As part of my practice before I begin a painting, I seek two things- an overall color temperature map and an idea of the super color. First I identify the super color. By super color, I refer to that overall color that encompasses the subject and the space. It will influence all the individual colors of the objects- it is the primary color of the light, the identifying color of the entire composition. Henri describes it as such, “there is a color over all colors which unites them and which is more important than the individual colors. At sunset the sun glows. The color of the grasses, figures and the houses may be lighter or darker or different, but over each there is the sunset glow.” (Ibid.,p.58)

Identifying the color of the light itself will influence the color temperature of the subject. So when I map out the color temperature, I always keep this in mind. If  I am working under north light, I might observe the following: the general light is cool ( violet, blue or cool green) so the pattern might be- lights cool; half tones warmer; shadow edge cool; shadow warm; reflected light cool; and the highlight being a mirror of the source itself will be cool. Other things to remember are that reflected light mimics the general light source and contrary to this- the reflected light that occurs when illuminated flesh reflects back into the shadow area is warm; and where flesh meets flesh, that dark accent will also be warm. This map reflects my belief that we must first have an understanding of what can happen and then seek through observation of a specific situation what is actually occurring before us. It is difficult to see what one has no knowledge of. One must merge what one knows with what one sees. My friend, Deane Keller wrote in The Draftsman’s Handbook -“Theory- the way things should work- must submit to the way things actually work- but both make their contribution.” (p.25) When one has knowledge of  scientific phenomena, then one can look for it in nature. When one does not fully understand what occurs then it is difficult to observe it. How many landscapes were painted prior to Jules Breton or Monet that did not recognize blue shadows (the reflection from the dome of the sky) in nature?

Observation is key to recognizing the variations in color temperature. The map is theory and must submit to nature but it remains an important expression of the variety necessary to achieve “luminosity” and a sense of the “living” element.

The Complexity of Color

Image of color conbination used in the painting by Robert Henri discussed in post
Image of color chord used in the painting by Robert Henri discussed in post

I recently attended an exhibition at the New Britain Museum of  American Art in Ct. The show was called The Eight and American Modernism. There were several paintings by Robert Henri from the Milwaukee Museum of Art that I have only seen in reproductions. How refreshing to view them up close. There was one painting from a private collector that I had never seen before but had read some of Henri’s color notes regarding it in his archive. This painting, The Dancer of Delhi (Betalo Rubino), was truly magnificent.

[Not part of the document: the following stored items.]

Simulation summary

rev-vdW-DF2 gives S-substituted Cu(110) (one host atom replaced in the top layer) (remark: this method missed its lab check on pure metals; metastable, as the impurity lies lower away from the site) a reaction energy for substituting S for Cu, consuming H2S(g) and releasing H2(g) and Cu(s) of -1.21 eV and an energy of the impurity at this site relative to the same kind of site 3.7 Å deep (negative means more stable here) of -1.77 eV.
DD-PBE0 on HSE06 geometries predicts that a pair made of a N interstitial and an O interstitial in 4H-carborundum (4H polytype, charge +2, spin 1/2, about Cs symmetry, nucleus: Si with 4 C at 1.86 to 1.97 Å, 2.81 Å from the atom with the most spin, mean of 2 alike) has a Voronoi spin population of the atom of 0.042 electrons.
RPBE//rev-vdW-DF2 gives Rh(C2H4)2Cp adsorbed on Rh(111) precovered with 5.1 H per nm² (simulation cell of 1.57 nm² in the surface plane) (remark: the same calculation in rev-vdW-DF2 missed its lab check on clean surfaces) a formation energy (against Rh(C2H4)2Cp(g)) of 0.39 eV and an adsorption energy difference from the bare surface (positive if weaker) of 0.13 eV.
LAK with a full core hole on r2SCAN geometries gives an O atom (neighbours Zn at 1.91 Å (which has 4 O), Zn at 1.96 Å (4 O), Zn at 1.97 Å (4 O), Zn at 2.09 Å (5 O)) in a-InGaZnO (In:Ga:Zn = 1:3:6) (defect-free, melt-quenched sample 4, broadened by 1 eV, energy scale aligned to the experimental peak of ZnO) (remark: not checked against measurements; a learned potential made the glass) an oxygen K-edge photoabsorption cross section at peak 1 of 2 of 1.11 Mb and a maximum cross-section σ_max of O K-edge absorption peak 2 of 2 of 0.49 Mb.
transition-state theory on optB88-vdW//r2SCAN+rVV10 predicts that the reaction Ru(tmm)(CO)3 → Ru(tmm)(CO)2* + CO (Ru(tmm)(CO)3 = tricarbonyl(trimethylenemethane)ruthenium) at a full inhibitor layer of trimethoxy(phenyl)silane (bound by SiPh(OMe)3 + H* → SiC8H11O2* + CH4O; 2.1 per nm²) on a-SiO2 (4.1 OH/nm²) (lateral cell area 1.45 nm², under 10 Pa of gas) (remark: not checked against measurements; one patch of a glass that a learned potential made; the slab has a lower form; with estimated vibrations) has a log10(k/s⁻¹) from the adsorbed state at 250 °C of -11.1.
binary-encounter-Bethe (BEB) theory on Hartree-Fock orbitals with an ωB97M-V threshold predicts that gaseous SbEtCl2 (name: dichloro(ethyl)antimony) (remark: not checked against measurements) has a total electron-impact ionization cross section at 70 eV of 15.7 Å², a total electron-impact ionization cross section at 100 eV of 15.0 Å², a total electron-impact ionization cross section at 200 eV of 11.5 Å², a total electron-impact ionization cross section at 500 eV of 6.56 Å² and a total electron-impact ionization cross section at 1000 eV of 3.93 Å².
harmonic transition-state theory on r2SCAN+rVV10//rev-vdW-DF2 gives the reaction SiN(CH3)2* + H* → HN(CH3)2* + Si* on Si-terminated hexagonal MoSi2(10-11) (remark: the same calculation in rev-vdW-DF2 missed its lab check on barriers; the saddle is only one stage's, and another may be higher; DFT didn't follow the whole path) a log10 of the forward rate constant in site⁻¹ s⁻¹ at 200 °C and unit coverages of -4.7, a log10 of the forward rate constant in site⁻¹ s⁻¹ at 300 °C and unit coverages of -1.6, a log10 of the forward rate constant in site⁻¹ s⁻¹ at 400 °C and unit coverages of 0.7 and a log10 of the backward rate constant in site⁻¹ s⁻¹ at 300 °C and unit coverages of 2.9.
r2SCAN+rVV10 with HSE06 band edges predicts that substitutional Co on the Mo site in 3R-molybdenum(IV) sulfide in R3m, rhombohedral (under the most favourable growth conditions for the dopant, Δμ_Co = -0.9 eV and Δμ_Mo = -2.31 eV relative to the elemental phases) (remark: not checked against measurements) has an energy of formation for net charge +3 with the electron chemical potential at the VBM of 3.71 eV, an energy of formation for net charge +2 with the electron chemical potential at the VBM of 3.02 eV, an energy of formation for net charge +1 with the electron chemical potential at the VBM of 2.83 eV, an energy of formation for net charge 0 with the electron chemical potential at the VBM of 2.81 eV, an energy of formation for net charge -1 with the electron chemical potential at the VBM of 3.46 eV and an energy of formation for net charge -2 with the electron chemical potential at the VBM of 4.43 eV.
ωB97M-V//ωB97X-D3(BJ) gives the gas-phase dissociative electron attachment e⁻ + Nb(OMe)2 → Nb(OMe) + OCH3⁻ (remark: not checked against measurements) a thermochemical onset at 0 K of 3.66 eV.
HSE06 predicts that the N_O defect in a-In-Ga-Zn-O with a cation ratio of In:Ga:Zn = 2:1:1 (site: O, original bonds: O–Ga 1.83 Å, O–Ga 1.88 Å, O–In 2.12 Å) (remark: a learned potential made the glass; not checked against measurements, and a related check on crystals missed; a single hole may be bound too weakly; one site in one model) has a correlation energy U of -0.26 eV.
r2SCAN ΔSCF gives substitutional Sb on the B site in cubic boron monoarsenide (charge +2, atom: As with 3 B at 2.05 Å and 1 Sb at 2.46 Å, 2.5 Å from the defect) (remark: such values missed their lab check) a ΔBE(As 3d) vs. defect-free bulk of 1.28 eV, an initial-state contribution to the As 3d core-level shift relative to the perfect crystal of 1.41 eV and a final-state term of the As 3d CLS (referenced to the defect-free bulk) of -0.13 eV.
r2SCAN+rVV10 predicts that the reaction SiHCl3(g) → SiHCl2* + Cl* (dissociative adsorption) at the two atoms of one dimer (bare Ge and bare Ge) on otherwise H-covered Ge0.875Sn0.125(001)-2×1, strained to the lattice of Ge (−1.9%) (2.56 nm² cell) (remark: one random arrangement of the alloy) has a new Si-Ge bond length in the product of 2.36 Å and a new Cl-Ge bond length in the product of 2.19 Å.
transition-state theory on rev-vdW-DF2//r2SCAN+rVV10 predicts that tetrakis(dimethylamido)hafnium adsorbed on a full inhibitor layer of bis(dimethylamino)dimethylsilane (bound by SiMe2(NMe2)2 + H* → SiC4H12N* + C2H7N; 1.7 per nm²) on a-HfO2 (6.7 OH/nm²) (lateral cell area 1.19 nm², under 10 Pa of gas) (remark: not checked against measurements; one patch of a glass that a learned potential made; with estimated vibrations) has a lg θeq for molecular adsorption at 250 °C, with no reactions considered of -8.9.
rev-vdW-DF2 predicts that SiHCH2CHCH2 adsorbed on Si-terminated NiSi2(111) has a shortest C-Si distance (adsorbate C, surface Si) of 1.97 Å, a shortest Si-Ni distance (adsorbate Si, surface Ni) of 2.38 Å, a shortest bond between an Si atom of the adsorbate and an Si atom of the surface of 2.40 Å, a length of the longest C-C bond within the adsorbed species of 1.57 Å, a C-Si bond length of the adsorbed species of 1.90 Å and a Si-H bond length of the adsorbed species of 1.50 Å.
DD-RSH-CAM + a hydrogenic model with r2SCAN's band mass predicts that B on a lattice site in elemental silicon (remark: this method missed its lab check) has a (0/−) defect level above the top of the valence band of 0.05 eV and a (0/−) defect level below the bottom of the conduction band of 1.04 eV. Experiment gives Si (Fd-3m) a defect level above the valence band of 0.045 eV (for B, shallow acceptor) and a defect level above the valence band of 0.045 eV (for B, acceptor, -/0).
HSE06 (partly with r2SCAN force constants) + T-matrix gives substitutional Sb on the Si site in zinc-blende GeSi in F-43m, cubic (ordered model, q = +1) (remark: not checked against measurements; the real, disordered material conducts heat much less well) a resonance frequency for phonon scattering of 2.3 THz.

It contained in a summary form all that Henri was about and much of what he strived for.

In this piece Henri uses the model as a vehicle to explore  the complex color relationships in a chord with multiple intensities for each color in the triad. Dancer of Delhi was built on the chord of R-YG-BP with the subordinate triad as RO bi, GB bi, PR c. Each color appears in several intensities- the R approaches a pure state in the lips and adornments and appears in a lower intensity in the large drape on which the model is reclining; it is present in the flesh, neutralized by white and by the YG. The flesh tone was achieved through the main chord of primarily the YG and the BP with touches of the R in the warmer passages; the shadow area containing RO bi with warm accents of PR c and the cast shadows overlaid with the BP. The BP and the GB bi appear in different intensities throughout- combined in the foreground and side by side in the background and neutralized with white in the top of the model. And touches of pure color appear in the jewelry and beads (very like Frans Hals). It was amazing to see so much color in a piece yet still appear very realistic- realism with the inner intensity of the artist very much present.

What I found most striking about the piece other than its marvelous and sensuous color is the amazing simplicity inherent in it. The figure is simply painted and the flesh tones varying only in temperature to achieve form- the value (in regards to black and white) having very little variation. Color temperature being the primary means to achieve the modeling. This is one of Henri’s insights-” The effect of brilliancy is to be obtained principally from the oppositions of cool colors with warm colors, and the opposition of grave colors with bright colors… Form can be modeled in black and white, but there are infinitely greater possibilities in modeling through the warmth and coolness of color.” ( Henri, The Art Spirit, p.57 and p.62)

(If you end up viewing the painting on-line or in the catalogue reproduction, it is very dark and too warm with too much contrast- although it is imperfect it will at least give one an idea of the painting.)